### EXERCISE AIM
Use the text on load balancing and compute below to name where public TLS is terminated for external requests.

### QUOTED PASSAGE
Another critical function Envoy will handle is TLS resumption and termination for inter-service communication. While public TLS – using publicly verifiable TLS certificates – is terminated at the edge router for external requests, internal service communication within our network will utilize private TLS. This setup uses certificates issued and signed by our own internal certificate authority (CA). Envoy will encrypt outgoing requests and decrypt incoming requests, ensuring secure communication between services.

Load Balancing

When requests are routed to a service, we need a mechanism to distribute them across the servers, VM’s, or containers hosting that service. Load balancing is typically performed on the receiving end (server-side), but load balancing from the requesting end (client-side) is also an option. This is typically the configuration when using Service Meshes.

Server-Side Load Balancing

Server-side load balancing uses an actual load balancer in front of the service, receives the incoming requests, and routes the request – typically in a round-robin fashion – to one of the nodes in the service fleet.

We will use server-side load balancing for the edge router, where external requests first enter. For this purpose, we can leverage the AWS Network Load Balancer or host our own load balancers on AWS EC2 machines using Zuul and nginx. This approach provides a robust, secure, centralized way to manage incoming external traffic.

Client-Side Load Balancing

For routing requests between services, we will use client-side load balancing enabled by our Envoy sidecars, which handle both service discovery and network proxy functions. In client-side load balancing the client asynchronously receives and caches a list of IP addresses for a service. It then rotates through the list for subsequent requests to that service, distributing the load across the available nodes.

While client-side load balancing can occasionally result in some nodes being selected more frequently and becoming “hot” – especially when new clients spin up – it tends to balance out as traffic and scale increase. This approach is lightweight and integrates seamlessly with our Envoy-based design, providing efficient distribution of requests without relying on a plethora of load balancers.

Compute and Autoscaling

Each service in our platform will be self-contained, adhering to domain-driven design (DDD) principles and implemented using a microservice architecture on Amazon Web Services (AWS). Microsoft Azure and Google Cloud Platform (GCP) are good options too.

For the compute layer, we have a range of options spanning from barebones options with full customization and more operational overhead to highly abstracted options with quick and easy setup. We will evaluate six compute options, listed from the lowest to highest level of abstraction:

Self-hosted: On-premises infrastructure for complete control.
AWS Bare-Metal Servers: Physical servers with no virtualization for specialized workloads.
AWS EC2 (VMs): Virtual machines for flexible and scalable compute resources.
AWS ECS/EKS: Managed container orchestration using Docker (ECS) or Kubernetes (EKS).
AWS Fargate (CaaS): Containers-as-a-Service for managing containerized applications without handling infrastructure.

### THE DATA
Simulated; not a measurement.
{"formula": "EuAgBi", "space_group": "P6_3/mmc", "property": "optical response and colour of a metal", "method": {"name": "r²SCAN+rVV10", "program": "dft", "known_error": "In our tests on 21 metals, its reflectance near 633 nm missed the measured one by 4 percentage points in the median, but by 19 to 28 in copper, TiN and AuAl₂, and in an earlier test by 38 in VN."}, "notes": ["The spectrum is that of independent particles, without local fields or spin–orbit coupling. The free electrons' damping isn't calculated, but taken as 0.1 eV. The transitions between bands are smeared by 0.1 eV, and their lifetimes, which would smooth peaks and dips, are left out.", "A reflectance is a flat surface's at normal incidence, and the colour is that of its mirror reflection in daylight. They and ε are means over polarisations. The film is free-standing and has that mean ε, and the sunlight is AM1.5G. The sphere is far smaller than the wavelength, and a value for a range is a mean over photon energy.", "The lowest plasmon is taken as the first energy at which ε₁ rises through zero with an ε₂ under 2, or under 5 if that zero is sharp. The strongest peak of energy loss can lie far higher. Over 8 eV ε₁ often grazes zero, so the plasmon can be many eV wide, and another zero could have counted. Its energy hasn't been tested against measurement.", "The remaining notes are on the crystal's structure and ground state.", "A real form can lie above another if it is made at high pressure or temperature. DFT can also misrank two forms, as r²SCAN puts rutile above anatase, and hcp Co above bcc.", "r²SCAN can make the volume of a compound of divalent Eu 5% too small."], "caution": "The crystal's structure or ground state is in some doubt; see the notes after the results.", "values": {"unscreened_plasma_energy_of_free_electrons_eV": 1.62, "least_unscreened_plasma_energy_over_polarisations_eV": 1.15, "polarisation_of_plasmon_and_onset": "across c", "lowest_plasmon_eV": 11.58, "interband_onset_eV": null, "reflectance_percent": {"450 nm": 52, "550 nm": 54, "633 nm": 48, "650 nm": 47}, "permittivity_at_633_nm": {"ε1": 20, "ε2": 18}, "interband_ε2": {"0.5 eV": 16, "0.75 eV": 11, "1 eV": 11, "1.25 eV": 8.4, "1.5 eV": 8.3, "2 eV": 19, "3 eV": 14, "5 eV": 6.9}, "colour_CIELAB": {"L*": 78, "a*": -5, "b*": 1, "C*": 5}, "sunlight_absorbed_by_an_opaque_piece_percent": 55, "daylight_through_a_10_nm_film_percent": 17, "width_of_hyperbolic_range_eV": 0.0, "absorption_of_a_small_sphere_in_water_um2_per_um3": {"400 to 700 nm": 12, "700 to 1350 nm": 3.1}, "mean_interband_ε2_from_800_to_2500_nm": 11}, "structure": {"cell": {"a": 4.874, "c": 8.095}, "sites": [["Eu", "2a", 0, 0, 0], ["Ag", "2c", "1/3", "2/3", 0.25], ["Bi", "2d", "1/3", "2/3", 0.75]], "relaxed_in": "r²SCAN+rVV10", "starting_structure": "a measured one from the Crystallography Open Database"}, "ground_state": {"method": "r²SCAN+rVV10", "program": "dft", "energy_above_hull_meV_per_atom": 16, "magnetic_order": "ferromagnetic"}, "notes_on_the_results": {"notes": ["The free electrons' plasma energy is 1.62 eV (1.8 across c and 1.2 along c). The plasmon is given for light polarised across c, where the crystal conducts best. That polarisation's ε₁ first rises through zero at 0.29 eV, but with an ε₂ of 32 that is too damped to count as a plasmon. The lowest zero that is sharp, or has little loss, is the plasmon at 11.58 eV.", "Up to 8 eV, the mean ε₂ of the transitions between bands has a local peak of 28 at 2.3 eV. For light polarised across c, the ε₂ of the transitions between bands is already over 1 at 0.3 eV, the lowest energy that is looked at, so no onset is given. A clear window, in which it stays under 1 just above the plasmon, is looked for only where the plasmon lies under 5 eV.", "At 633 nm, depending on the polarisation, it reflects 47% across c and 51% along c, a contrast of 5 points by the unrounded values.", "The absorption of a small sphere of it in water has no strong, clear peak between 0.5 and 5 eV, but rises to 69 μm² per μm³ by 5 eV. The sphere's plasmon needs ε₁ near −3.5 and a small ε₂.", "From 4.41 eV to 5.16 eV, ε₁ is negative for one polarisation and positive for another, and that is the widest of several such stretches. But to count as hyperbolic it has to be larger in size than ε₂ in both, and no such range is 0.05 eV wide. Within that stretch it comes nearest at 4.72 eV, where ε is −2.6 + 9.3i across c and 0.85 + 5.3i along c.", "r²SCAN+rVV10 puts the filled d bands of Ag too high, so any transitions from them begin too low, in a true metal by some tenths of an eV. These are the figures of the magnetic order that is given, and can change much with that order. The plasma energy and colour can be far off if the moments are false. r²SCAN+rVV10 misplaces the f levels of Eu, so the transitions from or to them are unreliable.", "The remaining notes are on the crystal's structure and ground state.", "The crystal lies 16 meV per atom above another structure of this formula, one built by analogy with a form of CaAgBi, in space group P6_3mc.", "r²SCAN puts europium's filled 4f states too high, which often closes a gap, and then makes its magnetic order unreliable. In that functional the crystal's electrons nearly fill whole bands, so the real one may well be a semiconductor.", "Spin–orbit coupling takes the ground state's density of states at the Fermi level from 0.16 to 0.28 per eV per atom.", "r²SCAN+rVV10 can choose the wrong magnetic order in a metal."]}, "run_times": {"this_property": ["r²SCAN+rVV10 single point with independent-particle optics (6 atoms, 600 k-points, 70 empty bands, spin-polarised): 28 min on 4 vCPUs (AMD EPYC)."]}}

### ANSWER BOX
At the edge router.